That means many more commercial vehicles on the road.
“With more vehicles on the road, emissions will increase,” Mace said. “Transportation already is responsible for 22% of energy-related greenhouse-gas emissions worldwide. Transportation emissions are increasing at a faster rate than any other sector.”
Mace argues that electrification such as fuel cell technologies is a solution to the problem.
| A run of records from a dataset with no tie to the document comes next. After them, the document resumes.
According to ML-r2SCAN, a (010) slab of HfTiO$_4$ (hafnium titanate) (Pca2$_1$) has a surface energy σ of 1.26 J m-2.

Learned estimates of DFT results for real and hypothetical materials.

interface of AgNbO₃ with BaHfₓSn₁₋ₓO₃ (x = 0.25) on Ba₀.₅Pb₀.₅SnO₃(001)
functional: an ML model of a dielectric-dependent hybrid with spin–orbit coupling
remark: this method failed a lab check
valence band offset of AgNbO₃ with respect to BaHf₀.₂₅Sn₀.₇₅O₃: 1.12 eV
ML estimates for real and hypothetical materials.

When La2GaTe in Cmcm is calculated with ML-r²SCAN+rVV10, the plasma frequency is 2.3 eV.
We ran ML-r²SCAN on DyTiSb in I4/mmm and found that its plasma frequency is 2.3 eV.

A fuel cell is an electrochemical device that converts the chemical energy of a fuel such as hydrogen and an oxidizing agent into electricity through a pair of redox reactions.
“To address these issues, the U.S. Department of Energy and other global experts have identified that electrification in transportation is a key pathway to achieving a lower emissions future,” Mace said. “We’re seeing the transformation to clean and efficient transportation has started with the electrification of all classes of vehicles including automobiles, trucks, trains, ships and specialty vehicles.”
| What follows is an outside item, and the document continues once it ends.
Machine-learning estimates for known or invented materials (not calculations)

With ML-HSE06 with spin–orbit coupling, we obtain for the Al0.875Ga0.125As0.9375Sb0.0625/AlAs0.375P0.625 heterojunction, strained to AlP (110) (remark: this method failed a lab check) a barrier height for holes going from Al0.875Ga0.125As0.9375Sb0.0625 to AlAs0.375P0.625 of 0.7 eV. Calculations on the In0.0625Ga0.9375As0.6875P0.3125/GaAs0.5P0.5 heterojunction, strained to GaAs (001) with ML-HSE06 with spin–orbit coupling (remark: this method failed a lab check) yield a barrier height for holes going from In0.0625Ga0.9375As0.6875P0.3125 to GaAs0.5P0.5 of 0.0 eV. Calculations on the MgS0.8125Te0.1875/Al0.5625Ga0.4375As heterojunction, strained to GaAs (001) with ML-HSE06 with spin–orbit coupling (remark: this method failed a lab check) yield a barrier height for holes going from MgS0.8125Te0.1875 to Al0.5625Ga0.4375As of -1.2 eV. With ML-HSE06 with spin–orbit coupling, we obtain for the In0.75Al0.125Ga0.125As/In0.0625Al0.1875Ga0.75As0.375P0.0625Sb0.5625 heterojunction, strained to InP (001) (remark: this method failed a lab check) a barrier height for holes going from In0.75Al0.125Ga0.125As to In0.0625Al0.1875Ga0.75As0.375P0.0625Sb0.5625 of -0.4 eV. Calculations on the AlAs0.5Sb0.5/In0.125Al0.3125Ga0.5625Sb heterojunction, strained to InAs (001) with ML-HSE06 with spin–orbit coupling (remark: this method failed a lab check) yield a barrier height for holes going from AlAs0.5Sb0.5 to In0.125Al0.3125Ga0.5625Sb of -0.6 eV. Calculations on Al0.0625Ga0.9375As0.1875Sb0.8125/In0.25Ga0.75As on GaSb(001) with ML-HSE06 with spin–orbit coupling (remark: this method failed a lab check) yield a barrier height for holes going from Al0.0625Ga0.9375As0.1875Sb0.8125 to In0.25Ga0.75As of 0.2 eV. Calculations on the Si0.71875Ge0.28125/Si0.4375Ge0.5625 heterojunction, strained to GaAs (110) with ML-HSE06 with spin–orbit coupling (remark: this method failed a lab check) yield a barrier height for holes going from Si0.71875Ge0.28125 to Si0.4375Ge0.5625 of -0.1 eV. Calculations on the In0.375Ga0.625As0.6875Sb0.3125/In0.5Ga0.5Sb heterojunction, strained to In0.9375Ga0.0625As (110) with ML-HSE06 with spin–orbit coupling (remark: this method failed a lab check) yield a barrier height for holes going from In0.375Ga0.625As0.6875Sb0.3125 to In0.5Ga0.5Sb of -0.5 eV. With ML-HSE06 with spin–orbit coupling, we obtain for InAs0.9375P0.0625/In0.5Ga0.5As on GaAs(110) (remark: this method failed a lab check) a barrier height for holes going from InAs0.9375P0.0625 to In0.5Ga0.5As of 0.2 eV. With ML-HSE06 with spin–orbit coupling, we obtain for the Zn0.9375Cd0.0625Se/ZnSe heterojunction, strained to ZnSe (110) (remark: this method failed a lab check) a barrier height for holes going from Zn0.9375Cd0.0625Se to ZnSe of 0.0 eV. With ML-HSE06 with spin–orbit coupling, we obtain for Ge0.90625Sn0.09375/Ge0.9375Sn0.0625 on GaAs(001) (remark: this method failed a lab check) a barrier height for holes going from Ge0.90625Sn0.09375 to Ge0.9375Sn0.0625 of 0.1 eV. With ML-HSE06 with spin–orbit coupling, we obtain for Si0.375Ge0.625/Si on ZnSe0.9375Te0.0625(110) (remark: this method failed a lab check) a barrier height for holes going from Si0.375Ge0.625 to Si of 0.4 eV.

California Hydrogen Business Council Development Specialist Cory Shumaker highlighted efforts already taken by federal and local agencies to push more environmentally friendly alternatives into the trucking industry.
“One of the reasons it’s very important to have fuel cell electric trucks on the road today is because there is desperate need for action, specifically in the South Coast Air Basin,” Shumaker said. “This is where there are a large amount of harmful particulate matter 2.5 NOx emissions from the trucks that go up and down the 710 freeway, bringing goods from the port to the railhead.”
Shumaker added that about 50% of goods from overseas come through the California ports before being distributed throughout the U.S.
He said this concentration of activities means some communities are impacted significantly more than others by air pollution. This led to government intervention.
“One of the great actions was the Cleaner Action Plan put together by the two ports of Los Angeles and Long Beach,” Shumaker said. “The most recent revision in 2017 established a goal of zero-emission trucks coming out of the ports by 2025.”
The California Air Resources Board has been advancing a proposal called the Clean Truck Rule, which would require manufacturers to sell zero-emissions electric trucks at an increasing percentage from 2024 to 2030.
CARB argues that the proposal would save the state’s trucking industry $4.9 billion and add $5.7 billion in statewide health benefits through 2040.
“Today, there are a few different heavy-duty fuel cell vehicles on the road,” Shumaker said. “That comes from a program that has been around since 2015 called Zero Emission Cargo Transport II. The DOT funded program ran also with some California state money.”